Pressing our luck
Against such bellicose public officials and an administration highly antagonistic to the press, DAILY TRIBUNE has once again led the charge, and damn the torpedoes.

Against such bellicose public officials and an administration highly antagonistic to the press, DAILY TRIBUNE has once again led the charge, and damn the torpedoes.

DAILY TRIBUNE president Willie Fernandez
Before the DAILY TRIBUNE, the extent of my newspaper writing experience was churning out weekly op-ed columns for three Filipino tabloids that all later folded up (not because of me, I hope).
Then I started making movie reviews for an English broadsheet, but that was intermittent, only when there were movies that I felt deserved to be reviewed.
That is why I will be eternally grateful to Boss Willie Fernandez, who asked me to write a weekly op-ed column for this paper when he ran into me at the Dusit Hotel (where decades ago, when it was called Manila Garden, I used to sing for a living at the Concourse Lounge with the late great Eli Sayson on piano).
I was both elated and honored, for I was being asked to become a columnist, not just for an ordinary broadsheet, but the DAILY TRIBUNE, no less.
A publication that I knew, even then, went over and above the call of duty as a bastion of free expression. For an Inquirer only asks, a Bulletin only posts, and a Star may dim and even fall, but a TRIBUNE, by the origin of the term from ancient Rome, protects the rights and interests of the common people — the plebeians — from the abuses of the Patricians, those who are in power.

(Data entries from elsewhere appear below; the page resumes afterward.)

Within GFN1-xTB (tight binding), Sn<sub>3</sub>Si<sub>2</sub> (space group I4<sub>1</sub>/amd) (remark: without LO-TO splitting) is found to have a top optical phonon of 423 cm⁻¹.

Pd<sub>3</sub>Mg<sub>2</sub>Sb (space group P-3m1) was studied in r²SCAN (remark: without LO-TO splitting), where its top optical phonon equals 257 cm⁻¹.

Within r²SCAN, Cd<sub>4</sub>K<sub>2</sub>Cs<sub>2</sub>AsP<sub>3</sub> (space group Cm) (under 1 GPa pressure) (remark: without LO-TO splitting) is found to have a top optical phonon of 304 cm⁻¹.

baddeleyite-type NbNO (space group P21/c) (+1% biaxial strain in the (010) plane) was studied in r²SCAN+D3(BJ) (remark: without LO-TO splitting), where its top optical phonon equals 813 cm⁻¹.

Within DFT-LDA, B<sub>2</sub>PAs (space group P-4m2) (under 12 GPa pressure) (remark: without LO-TO splitting) is found to have a top optical phonon of 823 cm⁻¹.

Within PET-MAD-S 1.6 (machine-learned potential), Cu<sub>3</sub>Rh<sub>2</sub> (space group R-3m) ((0001) plane strained biaxially by +1.5%, remaining dimensions unchanged) (remark: without LO-TO splitting) is found to have a top optical phonon of 229 cm⁻¹.

Within GGA-PBEsol, ZnAuCuGeS<sub>4</sub> (space group I-4) (remark: without LO-TO splitting) is found to have a top optical phonon of 345 cm⁻¹.

Within GGA-PBEsol, Zn<sub>3</sub>Cd<sub>2</sub>Se<sub>3</sub>TeS (space group Cm) (remark: without LO-TO splitting) is found to have a top optical phonon of 294 cm⁻¹.

Within GGA-PBEsol, ScY2AlN4 (space group I-4) (remark: without LO-TO splitting) is found to have a top optical phonon of 623 cm⁻¹.

AlB4N5 (space group R3m) (at 10 GPa) was studied in r²SCAN (remark: without LO-TO splitting), where its top optical phonon equals 1297 cm⁻¹.

Within r²SCAN, B<sub>4</sub>PAsSb<sub>2</sub> (space group Amm2) ((010) biaxial strain, ε = +1.5%) (remark: without LO-TO splitting) is found to have a top optical phonon of 689 cm⁻¹.

La<sub>10</sub>PN (space group P2/m) was studied in r²SCAN (remark: without LO-TO splitting), where its top optical phonon equals 322 cm⁻¹.

CdFr<sub>2</sub>H<sub>4</sub> (space group I4/mmm) (shear strain of +1.8% between the [001] and [110] directions) was studied in r²SCAN (remark: without LO-TO splitting), where its top optical phonon equals 1095 cm⁻¹.

K2ThCl4IBr (space group Cm) was studied in HSE (remark: without LO-TO splitting), where its top optical phonon equals 291 cm⁻¹.

NbPt (space group Amm2) (+0.5% uniaxial strain along [001]) was studied in r²SCAN (remark: without LO-TO splitting), where its top optical phonon equals 210 cm⁻¹.

GaAs (space group P4<sub>2</sub>/mnm) ((001) plane strained biaxially by +3.6%, remaining dimensions unchanged) was studied in PET-OMat-S (machine-learned potential) (remark: without LO-TO splitting), where its top optical phonon equals 242 cm⁻¹. Measurements on unstrained GaAs (F-43m) find a highest zone-centre phonon of 269.1 cm⁻¹ (polycrystal, 295 K, micro-Raman).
crystal  symmetry  system  lab value  method  remark  highest zone-center phonon [cm⁻¹]
WPt3  I4/mmm, No. 139  -  -  r²SCAN  without LO-TO splitting  182
SrPbHf2O6  P4/mmm, No. 123  -  -  GGA-PBEsol  without LO-TO splitting  781
PbGeC2  P-4m2, No. 115  uniaxial [110] strain of -2%  -  GGA-PBE  without LO-TO splitting  623
rock-salt InN  -  -  InN (F-43m): highest zone-centre phonon = 457 cm⁻¹ (film, Raman scattering)  r²SCAN  without LO-TO splitting  284
HfSSe  P2/m, No. 10  biaxial ε∥ = +1.5%, (100) plane  -  MACE-MPA-0+D3(BJ) (machine-learned potential)  without LO-TO splitting  300
Ti2MoAl  Fm-3m, No. 225  -  -  GGA-PBE  without LO-TO splitting  329
tetradymite-type Sb2SeTe2  -  -  highest zone-centre phonon = 168 cm⁻¹ (rhombohedral tetradymite-type, 300 K, polarised micro-Raman)  PBE+D3(BJ)  without LO-TO splitting  179
fluorite-type CoSi2  Fm-3m, No. 225  -  -  r²SCAN  without LO-TO splitting  351
rock-salt RbF  Fm-3m  -  highest zone-centre phonon = 156 cm⁻¹ (far-infrared reflection)  r²SCAN  without LO-TO splitting  160
MgZnZr4O10  Amm2  -  -  SevenNet-0 (machine-learned potential)  without LO-TO splitting  673
glaserite-type K3NaCr2O8  -  -  highest zone-centre phonon = 943.5 cm⁻¹ (powder, 297 K, infrared absorption)  GGA-PBE  without LO-TO splitting  959
Al3BN4  P-43m, No. 215  -  -  GGA-PBEsol  without LO-TO splitting  759
SrIn2Si2  P4mm  -  -  PET-OMat-S (machine-learned potential)  without LO-TO splitting  284
CuCrS2  R3m, No. 160  biaxial ε∥ = +3%, (0001) plane  -  PET-OMat-S (machine-learned potential)  without LO-TO splitting  380
PbSO4  Pmn21  -  PbSO4 (Pnma): highest zone-centre phonon = 1157 cm⁻¹ (Raman)  SevenNet-l3i5 (machine-learned potential)  without LO-TO splitting  1046
ordered CdS0.5Se0.5  P-4m2, No. 115  -  -  GGA-PBE  without LO-TO splitting  236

Calculated properties

Q: What does DFT-PBEsol give for InScO₃ in P6₃/mmc?
A: The V/N is 12.8 A^3/atom.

Computed values

FeKOSe (Ima2, orthorhombic) was studied in DFT-r2SCAN, where its volume equals 22 Å³ per atom.
RbCu2I3 (Cmcm) was studied in r2SCAN+rVV10, where its volume equals 33 Å³ per atom.
Within r2SCAN+U+rVV10, lithium chromium oxide (Li13Cr5O18) (C2/c, monoclinic) is found to have a volume of 8 Å³ per atom.
When LiSi (I41/a) is measured, the volume is 15.70 Å³/atom (293 K, diffraction). Within DFT-PBE, lithium silicide (LiSi) (I41/a, tetragonal) is found to have a volume of 16 Å³ per atom.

r²SCAN predicts that BaPdZn2Si (I4mm) has a DOS near E_F (about ±0.2 eV) of 0.432 states/eV per atom.

r²SCAN predicts that Na2LiAg3C6 (R32) (under uniaxial strain of +0.75% in the [11-20] direction) has a mean ε_trans of -0.274 %.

formula; symmetry; theory; lattice vibrational free energy at 50 K [meV/atom]; lattice vibrational free energy at 100 K [meV/atom]; lattice vibrational free energy at 200 K [meV/atom]; lattice vibrational free energy at 298 K [meV/atom]; lattice vibrational free energy at 600 K [meV/atom]; lattice vibrational free energy at 1000 K [meV/atom]
Cu1 Rh1 S4 Sn1; Imma, #74; r²SCAN; 42; 40; 26; 3; -110; -318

| Compound | Symmetry | Case | Functional | Result |
|---|---|---|---|---|
| Ga7P4Sb3 | R3m | - | DFT-r2SCAN | frequency of the lowest Γ-point optical mode (negative values denote imaginary frequencies) 32.83 cm^-1; lattice thermal conductivity at 300 K, averaged over x, y and z 17.48 W m-1 K-1; lattice thermal conductivity perpendicular to the c axis at 300 K 20.41 W m-1 K-1; lattice thermal conductivity in the c direction at 300 K 11.63 W m-1 K-1; Tr(κL)/3 at 300 K with zero isotopic mass variance 17.86 W m-1 K-1 |
| tetragonal NiRu | P4/mmm | - | DFT-PBEsol | frequency of the lowest Γ-point optical mode (negative values denote imaginary frequencies) 185.0 cm^-1 |
| L12 TaRh3 | Pm-3m | -3.6% strain applied along the [110] axis | DFT (LDA) | frequency of the lowest Γ-point optical mode (negative values denote imaginary frequencies) 129.3 cm^-1 |
| orthorhombic Ir5Tl | Cmmm | fixed Pt5Tl cell | PET-OMat-S (machine-learned potential) | frequency of the lowest Γ-point optical mode (negative values denote imaginary frequencies) 30.74 cm^-1 |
DFT results

formula; space group; system; method; remark; net magnetic moment of the defect with charge +1 [μ_B]
monoclinic hafnium oxide; P21/c, monoclinic; Sr-on-Hf substitution; hybrid DFT (HSE06); the host may rearrange around Sr_Hf(+1); 1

Calculated properties

According to HSE06@PBE, Al3InO6 in R3 has a theoretical Eg (direct) of 5.265 eV. According to PBEsol, ZnCd3S2Se2 in R3m (+3% equibiaxial strain in (11-20)) (remark: doubtful: the gap is so narrow that the bands may be inverted) has a hole effective mass (harmonic mean over directions) of 0.146 mₑ.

{"compound": "low-density a-InGaZnO4 (ρ = 4.75 g/cm³)", "system": "O atom (bonded to 1 In, 1 Ga and 1 Zn at 1.85 to 2.05 Å), pristine structure from quench run 6", "method": "HSE06 on r²SCAN geometries", "remark": "such values missed their lab check; a learned potential made the glass", "quadrupole coupling C_Q of ¹⁷O [MHz]": 5.29}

Task: estimate the r2SCAN result for an O atom (bonded to 1 In, 1 Ga and 1 Zn at 1.88 to 2.13 Å) in amorphous InGaZnO4 (a-InGaZnO4) (defect-free, quenched sample 7) (remark: such values missed their lab check; a learned potential made the glass).
Answer: ¹⁷O quadrupolar coupling constant C_Q 4.26 MHz and EFG asymmetry parameter η 0.49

Task: estimate the MACE-MPA-0 (machine-learned potential) result for R8 Ge (space group R-3, no. 148) (+2.4% biaxial strain in the (0001) plane).
Answer: total energy per atom referenced to zero strain 7.070 meV atom⁻¹ and direction-averaged in-plane stress σip (positive for tension) 2.134 GPa

Task: estimate the GGA-PBEsol result for NaLaZr2O6 (space group Amm2, no. 38).
Answer: atomic volume 13.9 Å³/atom

Q: What does PET-MAD-S 1.6 (machine-learned potential) give for PdPtGe (space group Amm2, no. 38) (remark: without LO-TO splitting)?
A: The top zone-centre optical mode is 236 cm^-1.

Q: What does HSE give for BaPbTi2O6 (space group P4/mmm, no. 123) (on the lattice of BaPbHf2O6)?
A: The calculated E_gap is 2.80 eV.

Q: What does PBE+U give for Gd3Ag4Ge4 (space group Immm)?
A: The magnetic moment per atom is 0.00 μ_B/atom.

Q: What does GGA-PBE give for MnFePtCo9 (space group P3m1, no. 156) (+2% biaxial strain in the (0001) plane, other dimensions held)?
A: The magnetic moment per atom is 1.79 μ_B/atom.

Task: estimate the rSCAN result for CaLa2FeO6 (space group R-3, no. 148) (remark: doubtful: it includes the strain energy of another functional's geometry).
Answer: formation energy per atom -2.88 eV per atom

Q: What does GGA-PBEsol give for Ta2NbV3N6 (space group P-6, no. 174) (+3% biaxial strain in the (0001) plane) (remark: doubtful: the average over energy may be far from the value at the Fermi level itself, and can even change the other way)?
A: The mean density of states in a window of roughly ±0.4 eV centred on EF is 0.241 states/eV per atom.

Q: What does GGA-PBE give for TiTaAl6 (space group Cmmm, no. 65) (-3% biaxial strain in the (010) plane)?
A: The mean density of states in a window of roughly ±0.2 eV centred on EF is 0.259 states/eV per atom, the total energy per atom referenced to zero strain is 29.28 meV atom⁻¹ and the direction-averaged in-plane stress σip (positive for tension) is -10.30 GPa.

Q: What does GGA-PBEsol give for CaCu5-type YNi5?
A: The calculated density is 8.117 g/cm^3, the mean NN distance is 2.459 angstrom, the unit-cell edge length a is 4.812 angstrom, the c is 3.902 angstrom and the ⟨d⟩ from the Y site to its 18 NNs is 2.991 angstrom.
Experiment gives YNi5 (P6/mmm) a density of 7.76 g/cm³ (CaCu5 type, X-ray density from lattice constants) and a = 4.879 Å (CaCu5 type, powder, 293 K, X-ray diffraction).

Task: estimate the PET-MAD-S 1.6+D3(BJ) (machine-learned potential) result for ZnSiO3 (space group C2/m) (+3% uniaxial strain along [010], other dimensions held).
Answer: softest optical mode frequency at q = 0 (negative if unstable) 94.08 cm^-1

Q: What does GGA-PBEsol give for In3AsSb2 (space group P3m1, no. 156)?
A: The incompressibility is 46 GPa.

Q: What does LDA give for TaSi3C2Ge2 (space group P3m1, no. 156)?
A: The atomic volume is 14.5 Å³/atom.

Task: estimate the GGA-PBEsol result for NbAu2 (space group P6/mmm) (at 3 GPa).
Answer: atomic volume 16.6 Å³/atom
When NbAu2 (P6/mmm) at ambient pressure is measured, the volume is 16.89 Å³/atom (diffraction).

Q: What does GGA-PBEsol give for Sb2WO6 (space group Aea2, no. 41) (+3% biaxial strain in the (010) plane)?
A: The unit-cell edge length a is 5.474 angstrom, the b is 16.20 angstrom, the c is 5.583 angstrom, the calculated density is 7.020 g/cm^3, the mean NN distance is 1.929 angstrom and the shortest Sb–neighbor distance in the first coordination shell is 2.040 angstrom.
In experiments on unstrained Sb2WO6 (tungstibite, P21212), the density is 6.9 g/cm³ (single crystal).

Task: estimate the GGA-PBEsol result for Ta2MoCo9 (space group R-3m, no. 166) (+1.6% uniaxial strain along [0001], other dimensions held) (remark: doubtful).
Answer: total energy per atom referenced to zero strain 4.508 meV atom⁻¹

DFT results

[MACE-MPA-0 (machine-learned potential)] Co2Ni2Cu3 [Imm2, No. 44], -1.5% uniaxial strain along [001]: volume = 11.3 Å³ per atom
[DFT-PBEsol] Ca3HfGeO7 [I4mm, No. 107]: volume = 12.6 Å³ per atom
[DFT-r2SCAN] RbCO [I4/mmm, No. 139]: volume = 18.5 Å³ per atom
[DFT-HSE06] LiZnSeH [R-3m, No. 166]: volume = 16.3 Å³ per atom
[MACE-MPA-0 (machine-learned potential)] LaO3 [Cmcm, No. 63]: volume = 13.7 Å³ per atom
[GFN1-xTB (tight binding)] ordered In0.25Al0.75P [Amm2, No. 38], -1% biaxial strain in the (100) plane: volume = 22.4 Å³ per atom
[DFT-PBEsol] ScTi5Fe4Cu2 [I4/mmm]: volume = 13.3 Å³ per atom
[rev-vdW-DF2] PtTiNb2S8 [P3m1, No. 156], at 3 GPa: volume = 17.9 Å³ per atom
[DFT-r2SCAN] Nb5Pb [Cmmm], +0.5% biaxial strain in the (010) plane: volume = 19.0 Å³ per atom
[r2SCAN+SOC] Ga7P2As4Sb [R3m]: volume = 22.8 Å³ per atom
[DFT-r2SCAN] Nb3Pt4 [I4/mmm]: volume = 16.6 Å³ per atom
[DFT-PBEsol] rock-salt yttrium monoselenide [Fm-3m, No. 225], -1.6% uniaxial strain along [001]: volume = 22.7 Å³ per atom [expt.: unstrained YSe (Fm-3m): volume 23.76 Å³/atom (diffraction)]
Simulation summary

DFT-HSE06 predicts that CdScSbS (R3m) has a calculated bandgap of 1.1 eV.

DFT-r2SCAN gives Y2TiCu6 (P6/mmm) a V/N of 16 Å³ per atom.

DFT results

According to ωB97M-V//r2SCAN+rVV10 with a CCSD(T) cluster correction, the reaction O-SiH3* + H2O + H2O → O-SiH2(OH)* + H2 + H2O (co-reactant's ligand exchange; following O-H* + SiH3(NiPr2) → O-SiH3* + HNiPr2; the grafted Si is bonded to one O of the surface) on α-cristobalite SiO$_2$(101) with single silanols (one OH per surface Si) at 4.9 per nm² (1.63 nm² cell) (remark: not checked against measurements) has a binding energy of both co-adsorbed molecules before reaction, negative if bound of -1.28 eV, an E$_{rxn}$ (separated products vs. separated reactants) of -1.02 eV, an energy of the adsorbed products relative to the separated reactants, before desorption of -1.72 eV and a total E$_{des}$ of the two product gases of 0.70 eV.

Q: What does DFT (r2SCAN) give for VSbO5 (P21/c, no. 14)?
A: The density is 5.51 g/cm³, the energy above competing phases is 61 meV/atom and the cohesive energy is 4.98 eV/atom.

Task: estimate the DFT (PBEsol) result for AlBiLaSr2O4 (P4/nmm, no. 129).
Answer: density 6.47 g/cm³, energy above competing phases 38 meV/atom and states at Fermi level 0.07 per eV per atom

Task: estimate the r2SCAN+rVV10 result for the samarium indium sulfide Sm3InS (Pnma, no. 62).
Answer: density 7.13 g/cm³, energy above competing phases 20 meV/atom and states at Fermi level 0.61 per eV per atom

Task: estimate the rev-vdW-DF2 result for InSbSe (Pnma, no. 62).
Answer: density 5.76 g/cm³ and energy above competing phases 26 meV/atom

Task: estimate the DFT (r2SCAN) result for IrZn2 intermetallic (I4/mmm, no. 139).
Answer: density 13.15 g/cm³, energy above competing phases 68 meV/atom, cohesive energy 3.58 eV/atom and states at Fermi level 0.23 per eV per atom

Task: estimate the DFT (r2SCAN) result for the copper zinc aluminum telluride CuZn2AlTe4 (I-4, no. 82).
Answer: density 5.43 g/cm³, energy above competing phases 1 meV/atom and cohesive energy 2.93 eV/atom

Q: What does r2SCAN+rVV10 give for NH4In4IBr4 (P21/m, no. 11)?
A: The density is 4.55 g/cm³, the energy above competing phases is 24 meV/atom and the cohesive energy is 2.92 eV/atom.

Q: What does DFT (r2SCAN) give for Hf2Zr3AlSi2N (C2/c)?
A: The density is 7.84 g/cm³, the energy above competing phases is 59 meV/atom, the cohesive energy is 6.28 eV/atom and the states at Fermi level is 0.35 per eV per atom.

Q: What does DFT (r2SCAN) give for ScAl20N19 (P3m1)?
A: The density is 3.22 g/cm³, the energy above competing phases is 57 meV/atom, the cohesive energy is 5.70 eV/atom and the states at Fermi level is 0.03 per eV per atom.

Task: estimate the r2SCAN+rVV10 result for In2Ga2SnTe4 (C2).
Answer: density 5.55 g/cm³, energy above competing phases 38 meV/atom and cohesive energy 3.10 eV/atom

Q: What does DFT (r2SCAN) give for YbYHf2Si8C3N11 (P1)?
A: The density is 5.87 g/cm³, the energy above competing phases is 39 meV/atom and the cohesive energy is 6.32 eV/atom.

Task: estimate the DFT (r2SCAN) result for the thorium zirconium oxide ThZr3O8 (P-42m, no. 111).
Answer: density 7.13 g/cm³, energy above competing phases 74 meV/atom and cohesive energy 7.59 eV/atom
Calculated properties

compound	symmetry	case	method	remark	result
Ga₃AlB₂P₆	Cm	-	DFT (LDA)	-	hole mass (harmonic mean over directions) 0.260 m_e
Hf₄TiSnS₁₂	P1̄	atomically thin sheet, 1-layer-thick film	MACE-MPA-0+D3(BJ) (machine-learned potential)	-	cleavage energy 0.40 J/m2
Ga₃PAs₂	Pmn2₁	-	PET-MAD-S 1.6+D3(BJ) (machine-learned potential)	-	volume 21.6 Å³/atom
HfZrSi₂O₈	I4̄m2	neutral H interstitial defect, supercell size: 36 atoms, reference: pure elements	PET-OMat-S (machine-learned potential)	-	formation energy 0.89 eV
rutile-type chromium dioxide	-	(001) surface plane, 5.8 Å thick layer	DFT-PBEsol	-	surface energy 1.42 J/m2
Ba₂Mg	I4/mcm	neutral Mg-site vacancy, calculated in a cell of 24 atoms	RPBE	-	density of states within about 0.4 eV of the Fermi level 1.278 states/eV per atom
ZnSiN₂ (zinc silicon nitride)	P3m1	-	RPBE	-	electron effective mass 0.23 m_e
In₅P₄As	R3m	(112̄0) surface plane, 4.2 Å thick layer	AM05	-	electron affinity 3.32 eV
GeBi₂Sb₂Te₇	P3m1	neutral Bi-on-Sb antisite defect (site 1 of 2), calculated in a cell of 36 atoms	HSE06@PBE	-	theoretical widest gap near the Fermi level 0.485 eV; theoretical gap between filled and empty levels 0.485 eV
Sc2OSSe	P63mc	-	DFT (LDA)	doubtful: it includes the strain energy of another functional's geometry	formation energy -2.53 eV/atom
HfO₂ (hafnium oxide)	Pca2₁	(100) surface plane, 7.8 Å thick layer	DFT-r2SCAN	-	ionization potential 7.54 eV
PbSnSSe	R3m	(112̄0) surface plane, 12.6 Å thick layer	DFT-HSE06	-	theoretical band gap 1.65 eV
Sn₂SeTe	R3̄m	(112̄0) surface plane, 8.7 Å thick layer	DFT-PBEsol	-	ionization potential 4.53 eV
LiRhAl₂	Fm3̄m	-	DFT-PBE	-	density of states within about 0.4 eV of the Fermi level 0.375 states/eV per atom
KCaCO₃F	P6̄m2	(112̄0) surface plane, 7.7 Å thick layer	DFT-PBE	-	ionization potential 5.67 eV
HfZrSeS₃	-	atomically thin sheet	DFT-PBEsol	-	electron affinity 5.26 eV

And throughout its 26-year history, DAILY TRIBUNE has lived up to its name every day. It has lasted through four presidents and is now on its fifth. It has endured raids and physical occupation by the police. Its publishers, editors and columnists have faced countless lawsuits — criminal convictions even — but the paper remains unbowed, the spirit that animates its mission of reporting the news “without fear, without favor” undiminished, the menace of the years finding it unafraid and under the bludgeoning of chance never wincing nor crying aloud.
Such, I believe (and fear) is the lot of the Fourth Estate, especially in times that try men’s souls (to borrow from Thomas Paine), under a government where lawfare is the norm, and state institutions have been weaponized to silence critics and discordant noises.
Against such bellicose public officials and an administration highly antagonistic to the press, DAILY TRIBUNE has once again led the charge, and damn the torpedoes.
It famously coined the term “Floodgate” to refer to the trillion-peso flood control scandal, the greatest thievery in the Philippines, and has courageously continued to report on it after many have been silenced. It has championed the causes of the overseas workers at the risk of lawsuits.
All that while maintaining a happy balance of contending views among its many distinguished columnists, from the sublime to the ridiculous.
Truly, DAILY TRIBUNE has pressed its luck for so long and, fortunately, its luck continues to hold. Many doomsayers have predicted the demise of the physical newspaper due to the advent of digital media, but newspapers such as ours continue to soldier on.
This is a testament not only to luck but to the essential need of a democratic society for a free press and to Boss Willie’s determination to cater to that need. For they also serve truly and well the cause of freedom, those who carry the torch of free expression.
Long may DAILY TRIBUNE and Boss Willie Fernandez live! YEAH BA!